Our researchers involved in fusion energy:
- David Hwang, professor of applied science
- N.C. Luhmann, distinguished professor of applied science and Electrical and Computer Engineering
Fusion energy from the sea
Here is a time-traveler’s look at the possible future of energy as influenced by UC Davis activities — a preview of everyday life as we might experience it five to 50 years from now.
Predicted timing: 2060
Ironically, the ultimate solution to the greenhouse effect was harnessing the power of the sun —not solar energy but its precursor, fusion energy, the energy production method that powers Earth’s sun and all the other stars in the universe
In what many people consider the most difficult scientific achievement ever, an international collaboration of scientists (including several at UC Davis) perfected the process of making electricity efficiently by fusing hydrogen atoms.
Back in 2007, virtually all the world’s electrical power production (about 15 terawatts annually) came from burning fossil fuels — oil, coal and natural gas mined from underground. But today, most electricity comes from burning hydrogen isotopes (deuterium and tritium) mined from seawater.

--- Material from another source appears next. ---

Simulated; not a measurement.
{"formula": "Se2S", "space_group": "P1", "property": "effective masses", "method": {"name": "r²SCAN+rVV10 without spin–orbit coupling or phonons, as the bare bands' conductivity masses, averaged over each edge's carriers at 300 K", "program": "The DFT code and BoltzTraP2 26.3.1", "known_error": "In our tests against HSE06 with spin–orbit coupling, r²SCAN's mean masses were 8% off for the electrons of 12 semiconductors and 13% off for the holes of nine, which were mostly too light."}, "notes": ["A carrier's mass is the harmonic mean over directions.", "The distance to the next band is the least at one k-point, among the states within 0.1 eV of the edge.", "Coordinates of k are in the reciprocal axes of the conventional cell.", "The remaining notes are on the crystal's structure and ground state.", "The gap in r²SCAN+rVV10 is typically 20 to 30% too narrow, by our tests."], "caution": "The crystal's structure or ground state is in some doubt; see the notes after the results.", "values": {"electron_mass_mₑ": 0.43, "electron_masses_by_direction_mₑ": {"at 12° from a": 0.23, "at 11° from c": 0.46, "at 2° from the normal to the ac plane": 2.3}, "electron_density_of_states_mass_mₑ": 0.89, "effective_density_of_conduction_states_at_300_K_per_cm3": 2.1e+19, "conduction_bottom_at": "near k = (0.51, 0.28, 0.52)", "distance_to_the_next_conduction_band_eV": 0.23, "hole_mass_mₑ": 1.5, "hole_masses_by_direction_mₑ": {"at 10° from [11−1]": 1.4, "at 21° from [1−1−1]": 1.4, "at 19° from [101]": 1.9}, "hole_density_of_states_mass_mₑ": 3.4, "effective_density_of_valence_states_at_300_K_per_cm3": 1.6e+20, "valence_top_at": "near k = (0.17, 0.49, −0.19)", "distance_to_the_next_valence_band_eV": 0.05}, "structure": {"cell": {"a": 5.68, "b": 5.726, "c": 5.584, "alpha": 81.74, "beta": 88.68, "gamma": 78.94}, "sites": [["Se", "1a", 0, 0, 0], ["Se", "1a", 0.0288, 0.5848, 0.1151], ["Se", "1a", 0.4522, 1.001, 0.5598], ["Se", "1a", 0.631, 0.5391, 0.1909], ["S", "1a", 0.0604, 0.0471, 0.6067], ["S", "1a", 0.5773, 0.6106, 0.5678]], "relaxed_in": "r²SCAN+rVV10", "starting_structure": "a calculated one from the Alexandria database"}, "ground_state": {"method": "r²SCAN+rVV10", "program": "dft", "energy_above_hull_meV_per_atom": 59, "magnetic_order": "none"}, "notes_on_the_results": {"notes": ["The remaining notes are on the crystal's structure and ground state.", "The crystal's relaxation moved far from the starting structure.", "Another structure of this formula, one built by analogy with a form of TeSe₂, in space group C2, lies 24 meV per atom below the crystal."]}, "run_times": {"this_property": ["r²SCAN+rVV10 single point with band energies, 5 runs (6 atoms, 60 k-points): from 10 s (bands at 249 k-points) to 14 s (bands at 320 k-points) on 16 vCPUs (AMD EPYC), summing to 59 s.", "r²SCAN+rVV10 single point with band energies (6 atoms, 60 k-points, bands at 2 k-points): 13 s on 4 vCPUs (AMD EPYC).", "BoltzTraP2, band interpolation and Boltzmann transport (6 atoms, 5 bands, 656 irreducible k-points): 9 s on 4 vCPUs (Intel Xeon).", "Together these used 17 vCPU-minutes."]}}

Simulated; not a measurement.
{"formula": "Pd6Ga2As", "space_group": "P-62m", "property": "plasma frequency and Fermi velocity", "method": {"name": "r²SCAN", "program": "The DFT code and BoltzTraP2 26.3.1", "known_error": "In our tests on 28 metals, its plasma frequencies missed the measured ones by 13% in the median and were mostly too high, most of all in the magnets Fe and FeSn, at 1.7 and 2.6 times the measured."}, "notes": ["BoltzTraP2 interpolated the bands from 140 irreducible k-points. The sums over the Fermi surface are at 300 K, without spin–orbit coupling. The plasma frequency is Drude's, unscreened. All electrons are taken to have one mean free path λ, which isn't calculated. Correlations that make electrons heavier are left out."], "values": {"plasma_frequency_eV": 4.67, "rms_fermi_velocity_1e5_m_per_s": 6.04, "resistivity_times_mean_free_path_1e-16_ohm_m2": 14.4, "lowest_plasma_frequency_eV": 4.29, "highest_plasma_frequency_eV": 5.35, "resistivity_times_mean_free_path_along_best_axis_1e-16_ohm_m2": 11.2, "resistivity_times_mean_free_path_along_worst_axis_1e-16_ohm_m2": 16.9}, "structure": {"cell": {"a": 6.738, "c": 3.446}, "sites": [["Pd", "3f", 0.2654, 0, 0], ["Pd", "3g", 0.6015, 0, 0.5], ["Ga", "2c", "1/3", "2/3", 0], ["As", "1b", 0, 0, 0.5]], "relaxed_in": "r²SCAN", "starting_structure": "a calculated one from the Alexandria database"}, "ground_state": {"method": "r²SCAN", "program": "dft", "energy_above_hull_meV_per_atom": 7, "magnetic_order": "none"}, "notes_on_the_results": {"notes": ["The plasma frequency is 4.29 eV in the ab plane and 5.35 along c, with a root mean square of 4.67. On their own k-mesh, these sums have 0.34 states per eV and atom at the Fermi level.", "The resistivity times λ is 16.9 × 10⁻¹⁶ Ω m² in the ab plane and 11.2 along c, with a harmonic mean of 14.4."]}, "run_times": {"this_property": ["r²SCAN single point with band energies, 2 runs (9 atoms, 432 k-points): 33 s (bands at 64 k-points) and 52 s (bands at 140 k-points) on 4 vCPUs (AMD EPYC).", "r²SCAN single point with band energies (9 atoms, 432 k-points, bands at 320 k-points): 28 s on 16 vCPUs (AMD EPYC).", "BoltzTraP2, band interpolation and Boltzmann transport, 2 runs (9 atoms, 6 bands): 8 s (64 irreducible k-points) and 9 s (140 irreducible k-points) on 4 vCPUs (AMD EPYC).", "Together these used 14 vCPU-minutes."]}}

Power for billions of years
Whereas fossil fuels were projected to last until perhaps only 2200, the hydrogen isotopes in seawater should supply our power demands for billions of years.
Besides solving the supply problem, fusion energy solved the greenhouse gas problem.

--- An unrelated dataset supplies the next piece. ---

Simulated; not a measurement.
{"formula": "Zn4MnOS4", "space_group": "Cm", "property": "band gap", "method": {"name": "HSE06, without phonons or spin–orbit coupling", "program": "dft", "known_error": "In our tests on eight chalcogenides of divalent manganese, HSE06 missed the measured gap by 0.3 eV on average, and was about 1 eV too narrow in the one oxide."}, "notes": ["Whether the gap is direct is judged in the zone of the magnetic cell, which is twice as large as the crystal's primitive cell and folds its bands.", "Excitations within a partly filled d shell can absorb light far below this gap.", "The remaining notes are on the crystal's structure and ground state.", "r²SCAN can choose the wrong magnetic order, or give one to a crystal that really has none."], "values": {"band_gap_eV": 2.6, "gap_type": "direct", "least_direct_gap_eV": 2.6}, "structure": {"cell": {"a": 12.325, "b": 3.707, "c": 9.156, "beta": 120.44}, "sites": [["Zn", "2a", 0, 0, 0], ["Zn", "2a", 0.1848, 0, 0.752], ["Zn", "2a", 0.372, 0, 0.5915], ["Zn", "2a", 0.6198, 0, 0.4305], ["Mn", "2a", 0.805, 0, 0.1882], ["O", "2a", 0.1954, 0, 0.5416], ["S", "2a", 0.4103, 0, 0.3638], ["S", "2a", 0.6026, 0, 0.1642], ["S", "2a", 0.7879, 0, 0.9163], ["S", "2a", 0.989, 0, 0.7397]], "relaxed_in": "r²SCAN", "starting_structure": "a calculated one, made by putting other elements into a structure from the Materials Project or the Crystallography Open Database and relaxing it with the learned potential PET-OMat"}, "ground_state": {"method": "r²SCAN", "program": "dft", "energy_above_hull_meV_per_atom": 91, "band_gap_eV": 1.77, "magnetic_order": "antiferromagnetic"}, "run_times": {"this_property": ["HSE06 single point with band energies (20 atoms, 36 k-points, bands at 6 k-points, spin-polarised): 94 s on 16 vCPUs (AMD EPYC)."]}}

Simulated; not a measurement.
{"formula": "ErAl3C3", "space_group": "P6_3/mmc", "property": "band gap", "method": {"name": "HSE06, without phonons or spin–orbit coupling", "program": "our DFT code", "known_error": "In our tests on six semiconductors with 4f electrons in the core, HSE06's gap was narrower than the measured one, mostly an edge of absorption, by 0.35 eV on average and by up to 0.6."}, "notes": ["Real 4f levels can lie within the gap, and absorb light below it.", "The remaining notes are on the crystal's structure and ground state.", "Er is calculated as trivalent, with its 4f electrons held in the core, so their moment and levels are left out. Its PAW file is pslibrary's, regenerated with an added f projector that was set by agreement with VASP."], "values": {"band_gap_eV": 0.62, "gap_type": "indirect", "valence_top_at": "Γ", "conduction_bottom_at": "M", "least_direct_gap_eV": 1.81, "least_direct_gap_at": "M"}, "structure": {"cell": {"a": 3.405, "c": 17.172}, "sites": [["Er", "2a", 0, 0, 0], ["Al", "2c", "1/3", "2/3", 0.25], ["Al", "4f", "1/3", "2/3", 0.6333], ["C", "2d", "1/3", "2/3", 0.75], ["C", "4f", "1/3", "2/3", 0.092]], "relaxed_in": "r²SCAN", "starting_structure": "a calculated one from the Materials Project"}, "ground_state": {"method": "r²SCAN", "program": "our DFT code", "energy_above_hull_meV_per_atom": 0, "band_gap_eV": 0.25, "magnetic_order_without_4f_moments": "none"}, "run_times": {"this_property": ["Our DFT code, HSE06 single point (14 atoms, 128 k-points): 23 s on 16 vCPUs (AMD EPYC)."]}}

Whereas every pound of fossil fuel burned produced a pound of carbon dioxide, the fusion of hydrogen isotopes produces helium, which is not a greenhouse gas. (Like fission reactors, fusion reactors produce radioactive waste, but fusion waste is far less dangerous to human health and there is far less of it.)
Central to this achievement was the work of UC Davis plasma physicists David Hwang and N.C. Luhmann Jr. and their colleagues in the Department of Applied Science (founded by Edward Teller, the father of the hydrogen fusion weapon, the H-bomb).
Continuously refueling the power plant
Hwang’s group helped figure out how to continuously refuel a fusion power plant.
Their experiments with a particle accelerator made it possible to send a steady stream of hydrogen atoms into the million-degree reaction chamber, much as one would feed a fireplace with fresh logs.
Luhmann’s group helped devise the necessary techniques for monitoring the conditions inside the super-hot fusion chamber, using light and electromagnetic waves.
In June 2007, there were roughly 18,000 carbon-emitting power plants in the world. China alone was building a new coal-fired plant every week.
Now those dirty power-makers are dinosaurs, rapidly being driven to extinction by a mere 1,000 plants making energy from the original solar power: fusion.